Quick facts about Lieutenant Governor
  • 43 states directly elect Lt. Governors
  • There are 14 are Democratic and 30 Republican Lt. Governors.
  • 17 are elected completely separate from the Governor, 26 share the ticket either in the general election or both primary and general.
  • Salary range: Texas $7,200 - New York $151,500

In the United States the main duty of the Lieutenant Governor is to act as Governor should the Governor be temporarily absent from the office. In addition, the Lieutenant Governor generally succeeds a Governor who dies, resigns, or is removed in trial by the legislative branch. In most states, the Lieutenant Governor then becomes Governor, with the title and its associated salary, office, and privileges. In a few states, like Massachusetts, the Lieutenant Governor instead becomes "Acting Governor" until the next election. But other than this primary constitutional duty, most state constitutions do not prescribe the duties of the Lieutenant Governor in detail. Making matters even murkier, in some states such as Alaska, Hawaii, and Utah, the position of Lieutenant Governor is equivalent to that of Secretary of State.

And in four states, the title of Lieutenant Governor does not exist at all. These states are Maine, Arizona, Wyoming, New Hampshire, and Oregon. Only two states do not have direct elections for lieutenant governor - Tennessee and West Virginia.

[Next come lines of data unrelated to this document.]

## tetragonal Fe3Ni (P4/mmm)
r2SCAN meta-GGA results
average Fe Bader charge: 0.11 e
average Ni Bader charge: -0.34 e

## Ca10Sn6F (I-42m)
r2SCAN meta-GGA results
average Ca Bader charge: 1.36 e
average Sn Bader charge: -2.11 e
average F Bader charge: -0.92 e

## monoclinic VFe3Co2 (C2/m)
r2SCAN meta-GGA results
average V Bader charge: 0.94 e
average Fe Bader charge: 0.01 e
average Co Bader charge: -0.48 e

## Pd4SbTe (Cmc21)
r2SCAN meta-GGA results
average Pd Bader charge: -0.19 e
average Sb Bader charge: 0.62 e
average Te Bader charge: 0.14 e

## tetragonal Co9Si4B2 (I-42m)
r2SCAN meta-GGA results
average Co Bader charge: -0.16 e
average Si Bader charge: 0.51 e
average B Bader charge: -0.29 e

## tetragonal Fe3NiAl4 (P4/mmm)
r2SCAN meta-GGA results
average Fe Bader charge: -0.96 e
average Ni Bader charge: -2.04 e
average Al Bader charge: 1.23 e

## monoclinic C5H11NO5 (Cc)
r2SCAN+rVV10 results
average C Bader charge: 0.79 e
average H Bader charge: 0.32 e
average O Bader charge: -1.26 e
average N Bader charge: -1.13 e

## rhombohedral Cs3ThU3Se8 (R-3m)
r2SCAN+rVV10 results
average Cs Bader charge: 0.79 e
average Th Bader charge: 2.20 e
average U Bader charge: 1.85 e
average Se Bader charge: -1.26 e

## monoclinic SnP2O6 (tin(II) metaphosphate) (C2/c)
r2SCAN meta-GGA results
average Sn Bader charge: 1.63 e
average P Bader charge: 3.87 e
average O Bader charge: -1.56 e

## orthorhombic SrRh (Cmcm)
r2SCAN meta-GGA results
average Sr Bader charge: 1.28 e
average Rh Bader charge: -1.28 e

## monoclinic La6RhSe3S2 (C2/m)
r2SCAN+rVV10 results
average La Bader charge: 1.55 e
average Rh Bader charge: -1.85 e
average Se Bader charge: -1.44 e
average S Bader charge: -1.56 e

## triclinic RbTl2MnBr6 (P1)
r2SCAN+U+rVV10 results
average Rb Bader charge: 0.85 e
average Tl Bader charge: 0.68 e
average Mn Bader charge: 1.44 e
average Br Bader charge: -0.61 e

## tetragonal LiThF5 (I41/a)
r2SCAN meta-GGA results
average Li Bader charge: 0.92 e
average Th Bader charge: 3.08 e
average F Bader charge: -0.80 e

## triclinic Cs2Hg3Sn2S8 (P-1)
r2SCAN+rVV10 results
average Cs Bader charge: 0.84 e
average Hg Bader charge: 0.53 e
average Sn Bader charge: 1.58 e
average S Bader charge: -0.81 e

## OsCl3 (R-3m)
r2SCAN+rVV10 results
average Os Bader charge: 1.12 e
average Cl Bader charge: -0.37 e

## Ba2ZnCoO2Te2 (P3m1)
r2SCAN+rVV10 results
average Ba Bader charge: 1.49 e
average Zn Bader charge: 0.78 e
average Co Bader charge: 0.74 e
average O Bader charge: -1.35 e
average Te Bader charge: -0.91 e

## monoclinic HfTi2Mn9 (C2/m)
r2SCAN meta-GGA results
average Hf Bader charge: 1.43 e
average Ti Bader charge: 1.22 e
average Mn Bader charge: -0.43 e

## tetragonal La2Pd4Pt2P (I4/mmm)
r2SCAN meta-GGA results
average La Bader charge: 1.64 e
average Pd Bader charge: -0.39 e
average Pt Bader charge: -0.84 e
average P Bader charge: -0.05 e

## orthorhombic Cu5ScS4 (Immm)
r2SCAN meta-GGA results
average Cu Bader charge: 0.51 e
average Sc Bader charge: 1.81 e
average S Bader charge: -1.09 e

## tetragonal Hf4IrCu (P4/mmm)
r2SCAN meta-GGA results
average Hf Bader charge: 0.83 e
average Ir Bader charge: -1.89 e
average Cu Bader charge: -1.18 e

## NiZr6Br15 (Im-3m)
r2SCAN+rVV10 results
average Ni Bader charge: -2.22 e
average Zr Bader charge: 1.94 e
average Br Bader charge: -0.63 e

## Pt4Sn5 (P63/mmc)
r2SCAN meta-GGA results
average Pt Bader charge: -1.03 e
average Sn Bader charge: 0.82 e

## hexagonal Zr4AuGaC2 (P-6m2)
r2SCAN meta-GGA results
average Zr Bader charge: 1.69 e
average Au Bader charge: -1.31 e
average Ga Bader charge: -1.11 e
average C Bader charge: -2.18 e

## USi2 (I41/amd)
r2SCAN meta-GGA results
average U Bader charge: 1.38 e
average Si Bader charge: -0.69 e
amorphous InGaZnO4 (cooled at 3 K/ps), In atom (bonded to 6 O at 2.02 to 2.45 Å), defect-free, quenched sample 7 | HSE06 on r2SCAN geometries (remark: such values missed their lab check, which had only other elements; a learned potential made the glass) | ¹¹⁵In C_Q: 186 MHz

DFT results

Formula & Space group & Theory & Remark & Formation energy [eV/atom] \\
\hline
Mo$_{3}$B$_{4}$ & Immm & PET-OMAD-S (machine-learned potential) & - & -0.48 \\
CsRbY$_{2}$O$_{4}$ & P-6m2 & N12 & doubtful: it includes the strain energy of another functional's geometry & -2.60 \\
Nb$_{5}$Sn & Cmmm & HSE06 & doubtful: it includes the strain energy of another functional's geometry & -0.16 \\
W$_{6}$Ge$_{2}$P & P-62m & r²SCAN-L & doubtful: it includes the strain energy of another functional's geometry & 0.21 \\
Sn$_{2}$GeSiO$_{8}$ & Cmmm & PBEsol & - & -1.95 \\
CsRbCa$_{2}$P$_{2}$ & P4mm & MS0 & - & -0.89 \\
BaPdZn$_{2}$ & R3m & PBEsol & - & -0.41 \\
PbSi$_{6}$C$_{7}$ & R3m & rVV10 & doubtful: it includes the strain energy of another functional's geometry & 0.13 \\
Sr2PdAgN & P4/mmm & r²SCAN+SOC & - & -0.46 \\
MgCu2Se2 & R-3m & r2SCAN & - & -0.62 \\
In$_{4}$AsSb$_{3}$ & P3m1 & LAK & doubtful: it includes the strain energy of another functional's geometry & -0.32 \\
BaSrAu2P2 & Imm2 & r2SCAN & - & -1.04 \\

Calculated properties

Calculations on Cr_{i} in α-quartz silicon(IV) oxide (P3_221, #154) with HSE (remark: a lower state may be missing; the carriers may be the host's own; a charge may not be stable; this method missed its lab check) yield a highest stable defect charge state of 3 e.
Calculations on Cr_{Zr} in triclinic ordered Hf0.5Zr0.5O2 (P-1, #2) (chemically ordered alloy) with DD-RSH-CAM (remark: a charge may not be stable; this method missed its lab check) yield a highest stable defect charge state of 2 e.
Calculations on As_{B} in monoclinic Al7BN8 (Cm, #8) (chemically ordered alloy) with r2SCAN with HSE06 band edges (remark: a further charge may be stable) yield a highest stable defect charge state of 2 e and a lowest charge state that is stable of -2 e.
With DD-RSH-CAM, we obtain for Mo_{Cd} in wurtzite cadmium(II) sulfide a highest stable defect charge state of 2 e and a lowest charge state that is stable of 0.00 e.
With DD-RSH-CAM, we obtain for Hf_{Ge} in germanium (Ge) (remark: a charge may not be stable; a further charge may be stable; this method missed its lab check) a highest stable defect charge state of 0.00 e and a lowest charge state that is stable of -1 e.
Calculations on Na_{C} in zinc-blende carborundum with HSE yield a highest stable defect charge state of 3 e and a lowest charge state that is stable of 0.00 e.
With r2SCAN with HSE06 band edges, we obtain for Ru_{Zr} in tetragonal zirconium oxide (ZrO2) (P4_2/nmc, #137) (remark: a further charge may be stable) a highest stable defect charge state of 4 e and a lowest charge state that is stable of -4 e.
Calculations on Al on Si's site in HfSiO4 (I41/amd) with HSE (remark: a further charge may be stable; not checked against measurements) yield a highest stable defect charge state of 0.00 e and a lowest charge state that is stable of -1 e.
With HSE, we obtain for Ru_{Mo} in 2H-molybdenum(IV) telluride a highest stable defect charge state of 1 e.
With HSE, we obtain for Ta on Ga's site in zinc-blende GaAs (F-43m) (remark: a charge may not be stable) a highest stable defect charge state of 2 e.
Calculations on Ni_{i} in gallium mononitride (GaN) with r2SCAN with HSE06 band edges (remark: a lower state may be missing; a further charge may be stable) yield a highest stable defect charge state of 2 e and a lowest charge state that is stable of 0.00 e.
With HSE, we obtain for Li on Cd's site in wurtzite CdSe (P63mc) (remark: a further charge may be stable; not checked against measurements) a highest stable defect charge state of 1 e and a lowest charge state that is stable of -1 e.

Calculated properties

optB88-vdW gives Nb1 S2 Se2 W1 (space group Cm) a heat of formation of -0.9 eV per atom.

{"formula": "tetragonal Ru2SrGeAs (100) surface", "sg": "I4mm", "case": "6.3 Å thin film", "xc": "DFT-HSE06", "remark": "doubtful: it includes the strain energy of another functional's geometry", "surface formation energy [J/m²]": 1.66}
{"formula": "cubic AlMoV6", "sg": "Pm-3", "case": "neutral molybdenum vacancy (Vac_Mo), periodic cell with 32 atoms", "xc": "DFT-HSE06", "density of states within about 0.4 eV of the Fermi energy [states/eV per atom]": 0.817}
{"formula": "cubic SnPdScLi (110) surface", "sg": "F-43m", "case": "11.4 Å thin film", "xc": "WC", "work function Φ [eV]": 2.93}
{"formula": "tetragonal Bi3AgTe4", "sg": "I4/mmm", "xc": "MACE-MPA-0 (machine-learned potential)", "elastic stiffness constant C44 [GPa]": 6.41, "highest Γ-point phonon frequency of the simulation cell [1/cm]": 96.89, "Poisson's ratio ν_H in the Hill approximation": 0.343, "polycrystalline longitudinal sound velocity [km s⁻¹]": 2.673, "v_t (polycrystal) [km s⁻¹]": 1.307, "Debye temperature (elastic) [K]": 136.7}
{"formula": "monoclinic InAgMg2Se4 (010) surface", "sg": "Cm", "case": "4.3 Å thin film", "xc": "r2SCAN+rVV10", "surface formation energy [J/m²]": 0.46}
{"formula": "tetragonal Zn2AgPt2 (100) surface", "sg": "P4/mbm", "case": "7.3 Å thin film", "xc": "DFT-HSE06", "calculated bandgap [eV]": 0.00}
{"formula": "monoclinic Al7InP2As6", "sg": "Pm", "xc": "DFT-HSE06", "calculated largest energy gap near the Fermi level [eV]": 2.094, "calculated energy of the lowest unoccupied state relative to the highest occupied state [eV]": 2.094}
{"formula": "wurtz-kesterite SnCoLi2S4", "case": "zinc-for-lithium substitution (ZnLi) (site 2 of 2), substitution level 1/8", "xc": "DFT-HSE06", "calculated energy of the lowest unoccupied state relative to the highest occupied state [eV]": 1.037, "net spin magnetization integrated over the cell [Bohr magnetons]": 11, "maximum atom-resolved spin moment [Bohr magnetons]": 2.592}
Crystal; Space group; System; Functional; Result
Sc3MnRh4; P4/mmm; -; r2SCAN meta-GGA; states at the Fermi level 0.25 per eV per atom
CdMnBr₄; #166; -; HSE06 hybrid DFT; sizes of the largest moments within atomic spheres (Mn) 4.58 μB
MnPtSe₄; #12; -; r²SCAN+rVV10; "bulk over shear modulus 1.72; longitudinal sound speed 3.07 km/s; transverse sound speed 1.76 km/s; mean sound speed 1.95 km/s; Debye temperature 210 K; minimum lattice thermal conductivity 0.48 W/(m K)"
Sr₃InGaSi₂; #44; -; r2SCAN meta-GGA; "elastic constant (C44) 26.7 GPa; elastic constant (C55) 30.6 GPa; elastic constant (C66) 35.3 GPa"
BaIrPdGa2; P4/nmm; 193Ir Mössbauer spectrum; r2SCAN meta-GGA; isomer shift against Ir metal (Ir) 0.86 mm/s
Y₂Pt₃GaSi₄; #115; -; r2SCAN meta-GGA; "reflectance (450 nm) 47 %; reflectance (550 nm) 44 %; reflectance (633 nm) 48 %; reflectance (650 nm) 48 %"
CaB2O4; Cc; -; r2SCAN meta-GGA; "electron density of states mass 6.4 m_e; effective density of conduction states at 300 K 4.1e+20 per cm³; distance to the next conduction band 0.05 eV; hole mass 4.8 m_e; hole density of states mass 5.0 m_e; effective density of valence states at 300 K 2.8e+20 per cm³"
Ag₂TiSiO₅; #129; -; r2SCAN meta-GGA; "bulk over shear modulus 5.16; longitudinal sound speed 5.40 km/s; transverse sound speed 2.12 km/s; mean sound speed 2.40 km/s; Debye temperature 306 K; minimum lattice thermal conductivity 0.98 W/(m K)"
TiRuRhZn; #216; -; r2SCAN meta-GGA; "mean Bader basin volume (Ti) 9.0 Å³; mean Bader basin volume (Ru) 17.7 Å³; mean Bader basin volume (Rh) 17.6 Å³; mean Bader basin volume (Zn) 11.1 Å³"
GaSBr; #29; -; r²SCAN with spin–orbit coupling; "valence spin splitting 240 meV; conduction spin splitting 0.00 meV; conduction spin splitting coefficient α 0.06 eV Å"
CsAcHgTe₃; #63; -; r²SCAN+rVV10; volume 40.7 Å³ per atom
NpO₂; #225; -; r2SCAN meta-GGA; mean electron effective mass 2.80 electron masses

Simulation summary

| Crystal | Symmetry | System | Method | Remark | Result | experiment |
|---|---|---|---|---|---|---|
| phenacite-type Ge3N4 | - | +0.8% uniaxial deformation along [0001] | HSE06@PBE | - | theoretical band gap 3.2 eV | - |
| Al5P4As | I-4 | +1.2% uniaxial deformation along [001] | r²SCAN | - | V/N 21 A^3/atom | - |
| Zr3HfC2Ge2 | Cmm2 | - | SevenNet-0 (machine-learned potential) | doubtful: it relaxed to a cell whose proportions differ from the given one's by over 8% | ΔH_f -0.2 eV atom⁻¹ | - |
| GaInN2 | P3m1 | - | GFN1-xTB (tight binding) | without LO-TO splitting | ω_max(Γ) 465 cm^-1 | - |
| ZnMg2N2 | P-3m1 | - | PBE | without LO-TO splitting | ω_max(Γ) 519 cm^-1 | - |
| NiBr2 | R-3m | biaxial ε_∥ = +2.4%, (0001) plane | r²SCAN+rVV10 | - | highest spin magnetic moment among all atomic sites 1.517 μ_B; energy relative to the unstrained structure 8.775 meV per atom; mean in-plane stress σ_∥ (positive = tensile) 2.490 GPa | unstrained NiBr2 (CdCl2 type, R-3m): ordered moment 2 μB (for Ni) |
| BiTlBr4 | Cmmm | - | PBEsol | - | theoretical band gap 1.1 eV | - |
| Cr3Rh2Sn2 | P63/mmc | - | PBE | - | total magnetic moment per atom 0.0 μB per atom | - |
| GaB4N3P2 | R3m | biaxial ε_∥ = +1%, (0001) plane | GFN1-xTB (tight binding) | - | V/N 10 A^3/atom | - |
| PbRuCa2O6 | P4/mmm | - | PBEsol | - | electronic DOS in a window of about ±0.2 eV centered on the Fermi energy 0.328 states/eV per atom; spin polarisation in the vicinity of the Fermi level -81.17 %; highest spin magnetic moment among all atomic sites 1.579 μ_B | - |
| Si2CGe | P3m1 | - | PBEsol | - | electronic DOS in a window of about ±0.2 eV centered on the Fermi energy 0.189 states/eV per atom | - |
| CuAu-ordered GaInSb2 | P-4m2 | - | CHGNet 0.3.0 (machine-learned potential) | - | wavenumber of the lowest-lying optical phonon at the Brillouin zone centre (negative if imaginary) 38.26 cm^-1 | - |
| Hf3V2S2Se8 | P3m1 | +0.8% uniaxial strain along [1-100] | PBE+D3(BJ) | doubtful: the run may have ended in a false, metastable or unconverged electronic or spin state | total magnetic moment per atom 0.1 μB per atom | - |
| MoSSe | P-3m1 | -4.5% biaxial strain in the (0001) plane | MACE-MPA-0+D3(BJ) (machine-learned potential) | without LO-TO splitting | ω_max(Γ) 446 cm^-1 | MoSSe (Janus 2H-type monolayer, P3m1): highest zone-centre phonon 441 cm⁻¹ (monolayer, 298 K, Raman) |
| Ta2Co3Si4 | P-3m1 | - | PBE | doubtful: it includes the strain energy of another functional's geometry | ΔH_f -0.3 eV atom⁻¹ | - |
| ZrSi3C2Ge2 | R3m | at 16 GPa | PBEsol | - | V/N 13 A^3/atom | - |
| SnGe2S3 | I4/mmm | on the lattice of SnGe2Se3 | PBEsol | without LO-TO splitting | ω_max(Γ) 207 cm^-1 | - |
| M'-TaYO4 | P2/c | +1% uniaxial deformation along [001] | PET-OMAD-S (machine-learned potential) | - | energy relative to the unstrained structure 0.865 meV per atom; uniaxial stress (tension positive) 2.316 GPa | - |
| MgZn3O4 | R3m | +3% uniaxial strain along [1-100], other dimensions held | PBEsol | - | orientationally averaged effective hole mass (harmonic average) 0.530 m_e; energy relative to the unstrained structure 6.686 meV per atom; uniaxial stress (tension positive) 6.265 GPa | - |
| Al12Ti | Im-3 | - | revTPSS | - | theoretical band gap 0.0 eV | - |
| La2ScV | Pmm2 | - | PBE+rVV10L | - | electronic DOS in a window of about ±0.2 eV centered on the Fermi energy 1.197 states/eV per atom; mean carrier speed at the Fermi energy 2.293 10⁵ m/s; spin polarisation in the vicinity of the Fermi level -14.82 %; highest spin magnetic moment among all atomic sites 1.995 μ_B | - |
| Fe5Co4Pd | P4/m | -2.4% uniaxial strain along [110] | PBEsol | - | V/N 11 A^3/atom | - |
| Ga2InAs2Sb | P3m1 | - | PBEsol | without LO-TO splitting | ω_max(Γ) 245 cm^-1 | - |
| Sb2O5 | P21/c | - | SCAN | - | effective mass of electrons 0.24 m_e | - |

When CuAlTe2 [Pmc21] is calculated with HSE06, the calculated energy gap is 1.75 eV. As measured, CuAlTe2 (I-42d) has a band gap of 2.06 eV (approximate).

When RbK3AcBi3S8 [R32] is calculated with r2SCAN+rVV10, the shallow-donor binding energy in the hydrogenic effective-mass approximation is 7.2 meV, the effective Bohr radius of a hydrogenic donor is 26.1 Å and the ε_static (point-charge screening) is 42.4.

We ran r2SCAN on Zr4V4Ge3Si [Cmcm] and found that its calculated density is 6.65 g/cc, its energy above the lowest-energy combination of other phases is 3 meV atom⁻¹, its atomisation energy per atom is 5.58 eV per atom and its density of states at the Fermi level is 0.36 per eV per atom.

We ran r2SCAN on a (103)-oriented surface of Li6MgTe4 [No. 115] (remark: may be polar) and found that its surface energy σ is 0.40 J m⁻².

We ran r2SCAN+rVV10 on the (201) surface of BaSe2 [Pa-3] and found that its surface energy σ is 0.43 J m⁻².

When MS2-lithium monoboride [No. 194] is calculated with r2SCAN+rVV10, the magnetic moment per atom is 0.00 μ_B/atom.

When alpha-Sn [Fd-3m] is calculated with r2SCAN+rVV10, the calculated density is 5.66 g/cc, the atomisation energy per atom is 3.47 eV per atom and the density of states at the Fermi level is 0.013 per eV per atom. Experimentally, Sn (Fd-3m) has a density of 5.75 g/cm³ (grey tin, 293 K) and a cohesive energy of 3.12 eV per atom (α).

When V7FeB8 [No. 25] is calculated with r2SCAN, the volume per atom is 8.9 Å^3/atom.

When Na6LiAl3Ge2O12 [No. 7] is calculated with r2SCAN, the E_form is -2.38 eV per atom.

We ran r2SCAN on the (111) surface of Cu15Si4 [I-43d] and found that its CH4 adsorption energy ΔE_ads in the molecular state from r2SCAN is -0.15 eV.

When the (110) surface of ZnV2O6 [P42/mnm] is calculated with r2SCAN+rVV10, the surface energy σ is 0.70 J m⁻².

We ran r2SCAN+rVV10, against HSE06's band edges on interstitial H in TeSe3 [P3121] and found that its donor energy level below the bottom of the conduction band is 0.48 eV, its acceptor charge transition level referenced to the VBM is 0.70 eV, its ionization energy of the deepest defect level, measured from the nearer band edge is 0.48 eV and its ΔE_form(H_i, q = +1) at the VBM is 0.84 eV.

When BaVO3 [No. 127] is calculated with HSE06, the calculated minimum vertical gap between the valence and conduction bands is 1.79 eV, the calculated density is 6.38 g/cc and the energy above the lowest-energy combination of other phases is 96 meV atom⁻¹.

We ran r2SCAN on BiAuO2 [No. 71] and found that its volume per atom is 17.9 Å^3/atom.

When Y3PdAg [No. 146] is calculated with r2SCAN, the magnetic moment per atom is 0.05 μ_B/atom.

When Sr2BiI [I41/amd] is calculated with HSE06, the calculated energy gap is 1.37 eV.

We ran r2SCAN+U on MnWO4 [C2/m] and found that its volume per atom is 14.6 Å^3/atom. Experimentally, MnWO4 (P2/c) has a volume of 11.53 Å³/atom (diffraction).

We ran r2SCAN+rVV10 on CsSc3S5 [No. 12] and found that its E_form is -2.17 eV per atom.

When Ge3O5(OH)2 [No. 5] is calculated with r2SCAN+rVV10, the E_form is -1.66 eV per atom.

When Co3Pt [No. 11] is calculated with r2SCAN, the FM stabilisation energy against the most favourable competing order is 33 meV per magnetic atom.

When LiAlGeSe4 [No. 82] is calculated with r2SCAN+rVV10, the volume per atom is 24.9 Å^3/atom.

We ran r2SCAN+rVV10 on RaThO3 [Pm-3m] and found that its calculated density is 8.73 g/cc, its energy above the lowest-energy combination of other phases is 48 meV atom⁻¹ and its atomisation energy per atom is 6.88 eV per atom.

When Mg2Sn3O8 [No. 186] is calculated with HSE06, the calculated energy gap is 3.96 eV.

We ran r2SCAN on HfTa2Nb2W12Os2 [No. 65] and found that its rigidity modulus is 136 GPa and its Young's modulus of elasticity is 351 GPa.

First-principles data

- F₆OsRb₂ in P3̄m1: DFT-HSE06 calculated least direct gap 2.33 eV
- Mg₂PtZr₆ in I4/mmm: DFT-PBE energy of formation -0.22 eV per atom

Calculated properties

We ran DFT-r2SCAN on interstitial Zn in HfTiN2 in R-3m and found that its Zn binding energy (one added atom) is -7.71 eV, its insertion voltage for a single Zn atom is -3.86 V, its ΔV_rel(Zn_i) is 19.6 Å³ and its change in the cell's net magnetic moment due to a single zinc interstitial is 0.00 μB.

First-principles data

formula; symmetry; system; theory; remark; result
ordered W0.4Mo0.6; I4/mmm; -; DFT (r2SCAN); -; K0 292 GPa
ZnCu2Pt; P4/mmm; (212) surface plane; DFT (r2SCAN); -; work function Φ 4.7 eV
Bi23LuGe2O40; P1; -; r2SCANh; -; calculated bandgap 3.7 eV
GdPtAl2; Cmcm; -; DFT (r2SCAN); -; volume 19 Å³/atom
Nb2WMo; Immm; -; DFT (r2SCAN); -; "D_calc 11.58 g/cc; signed distance to the hull of all other phases (positive above) 33 meV per atom; cohesive energy per atom 6.68 eV per atom; DOS at EF 0.58 per eV per atom"
Lu2GeO5; C2/c; -; the study of doping limits (r2SCAN, against HSE06's band edges); -; CBM energy minus n-type Fermi-level pinning energy 1.06 eV
CuY; Pm-3m; (211) surface plane; DFT (r2SCAN); -; specific surface energy 1.3 J/m²
RuCeAsN; P4/nmm; (001) surface plane; DFT (r2SCAN); on the Ce side of (001), O next to Ce, H to Ce and N; r²SCAN barrier height ΔE‡ for dissociating adsorbed H2O 0.31 eV
V2HfO6; Pbcn; -; r2SCAN+U; -; "modulus of rigidity 94 GPa; modulus of elasticity in tension 241 GPa"
KSrVO4; P212121; (001) surface; DFT (r2SCAN); -; specific surface energy 0.7 J/m²
AlNaTe2; I4/mcm; (110) surface plane; r2SCAN+rVV10; may be polar; specific surface energy 0.8 J/m²
CdZn2Te3; Cc; -; an optimally tuned hybrid with spin-orbit coupling; -; calculated bandgap 2.0 eV
1T-SiTe2; P-3m1; -; optB86b-vdW; -; volume 28 Å³/atom
TeS4O14; P21/c; -; r2SCAN+rVV10; -; "D_calc 3.20 g/cc; signed distance to the hull of all other phases (positive above) -13 meV per atom; cohesive energy per atom 4.09 eV per atom"
AuGeAs; C2; -; hybrid DFT (HSE06); -; calculated bandgap 0.5 eV
ordered Ga0.5Al0.5N; P3m1; -; DD-RSH-CAM; -; calculated Eg (DD-RSH-CAM) 4.92 eV
AlFe8Ta3; P3m1; neutral iron monovacancy (V_Fe); DFT (r2SCAN); -; vacancy-induced change in total magnetic moment -1.25 μB
Sr2CdIn3; P3m1; -; r2SCAN+rVV10; -; "modulus of rigidity 27 GPa; modulus of elasticity in tension 67 GPa"
Dy2SnSe; I41/amd; -; DFT (r2SCAN); 100% if the elements aren't told apart; percentage area of the main crystallographic form in the equilibrium habit 67 %
Ag2BeSiS4; Pc; -; r2SCAN+rVV10; -; K0 77 GPa
Sc4SbS3; P63/mmc; (10-16) surface plane; DFT (r2SCAN); -; work function Φ 3.6 eV
Ag2HgSnTeSe3; P1; -; DFT (r2SCAN); -; calculated lowest direct bandgap 0.06 eV
Pd5Co6; P-1; treated as non-magnetic; DFT (r2SCAN); -; "D_calc 10.84 g/cc; cohesive energy per atom 3.95 eV per atom; DOS at EF 2.543 per eV per atom"
GaHf4N2; Cmcm; -; DFT (r2SCAN); -; volume 15 Å³/atom
Sn7Co2La3; Cmmm; -; r2SCAN+rVV10; -; "D_calc 7.76 g/cc; signed distance to the hull of all other phases (positive above) 3 meV per atom; cohesive energy per atom 4.50 eV per atom; DOS at EF 0.61 per eV per atom"
Au2MgO4; I41/amd; -; r2SCAN+U+rVV10; -; "modulus of rigidity 28 GPa; modulus of elasticity in tension 75 GPa"
Mn2PbF6; Pnma; -; r2SCAN+U; -; K0 71 GPa
Ba3IrC3N3; P63/m; -; r2SCAN+rVV10; -; total magnetic moment per atom 0.0 μ_B/atom
Na2HgO2; I4/mmm; (110) surface; DFT (r2SCAN); -; specific surface energy 0.3 J/m²
Mo5W7; Cmmm; (061) surface plane; DFT (r2SCAN); -; work function Φ 4.7 eV
LaTh3S4; C2/m; -; DFT (r2SCAN); -; K0 112 GPa
ditin trioxide (Sn2O3); R-3; (0001) surface plane; band alignment in G0W0 (on r2SCAN's bands); -; "IP (G0W0, most stable surface) 6.47 eV; depth of the G0W0 quasiparticle conduction band edge below the vacuum level 2.45 eV"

In both states, whomever is elected the President of the State Senate is the de facto Lieutenant Governor. In Tennessee, the full title of this individual is, "Lieutenant Governor and Speaker of the Senate." In West Virginia, recent legislation allows the Senate President to use the title, "Lieutenant Governor." Prior to that change, West Virginia did not have a lieutenant governor.

The fact that Arizona has no lieutenant governor has received some special attention in recent weeks due to Arizona Governor Jan Brewer's interest in seeking re-election in 2014. Brewer is technically ineligible to run in 2014 because of the state's term limit laws for state executive officials, which count even partial terms served toward the maximum two consecutive terms an executive can hold a seat. Since the Arizona Constitution does not provide for the position of Lieutenant Governor, when former Gov. Janet Napolitano resigned to become United States Secretary of Homeland Security in January of 2009, Brewer, then the secretary of state, was the first in the line of succession. Now the same constitution that dictated her automatic ascension in 2009 says she will have to warm the bench for four years after her first elected full term expires and she is considering taking her disagreement to court.

The Lieutenant Governor of Texas plays an active role as presiding officer of the State Senate and is often rumored to be more powerful than the governor. The current lieutenant governor of Texas is David Dewhurst. As of 2010, he was paid $7,200, the lowest lieutenant gubernatorial salary in America.[14]

Tying in the earlier discussion, the lieutenant governor of Texas is not subject to term limits. Despite this lack of restriction, between 1847 and the present day, only one lieutenant governor has held the office for more than 8 years: William Pettus Hobby, Jr., whose tenure lasted from 1973-1991. David Dewhurst, who was first elected in 2003, lost his U.S. Senate bid this year and is now on track to become the second person on that list. Perhaps this pattern of brief service has something to do with the measly pay.